Driver going the speed limit found negligent in collision with moose
Accidents involving collisions with animals can be tricky to defend. Plaintiffs are usually passengers. In a conventional two vehicle accident, a passenger usually has the benefit of being able to prove that a driver was at fault for the accident, or that liability should be split between one or more drivers. In a collision with an animal, however, the driver may have been driving prudently and the animal cannot be found at fault.
In British Columbia a plaintiff must prove a driver at fault to receive compensation, and a court cannot apportion any percentage of the blame to the animal.

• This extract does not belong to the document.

Simulation summary

At the scalar-relativistic r2SCAN level, an isolated pair of neutral F and Sr atoms (lowest electronic state found) shows a highest occupied molecular orbital (HOMO) energy at r = 1.6 Å of -2.89 eV and a highest occupied molecular orbital (HOMO) energy at r = 1.8 Å of -3.13 eV.
According to TASK, interstitial H near the interface of Si2N2O on Si(001) (4.5 Å into the amorphous Si2N2O from interface 2, bonded to 1 N at charge +1, bonded to 2 Si at charge -1) (remark: one site in one model; its depth differs with its charge; the same calculation in HSE06 missed its lab check) has an effective correlation energy U_eff at charge state 0 of -4.57 eV.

In Knight v Knight 2014 BCSC 1478 a defendant driver was 100% at fault for a collision with a moose. His wife was a passenger and successfully sued him for over $3,000,000. The defendant was driving the speed limit of 100 kilometers per hour, at dusk, when a moose walked across the road and was struck. The driver failed to see the moose until he hit it. Just prior to the impact, he saw the lights of an oncoming vehicle black out and go off and then come back on again. At the time, he did not know why that happened.
The court found the driver should have been able to see the moose prior to impact – largely because the oncoming vehicle’s driver saw it. The judge rejected the defendant diver’s suggestion that he could not see the moose because of the glare from the oncoming traffic. The driver had seen a moose warning sign before the accident. The court quoted from the Insurance Corporation of British Columbia’s Learn to Drive Smart manual which gives hints to drivers about avoiding collisions with animals; including slowing down in areas with animal crossing signs. The driver was negligent in failing to slow down and failing to take any extra precautions to look out for moose.
This case demonstrates how hard it can be to defend a driver after colliding with an animal. Compensation is only available to injured passengers when the driver is at fault, and perhaps that fact alone helps to motivate courts to find a way to hold a driver at fault.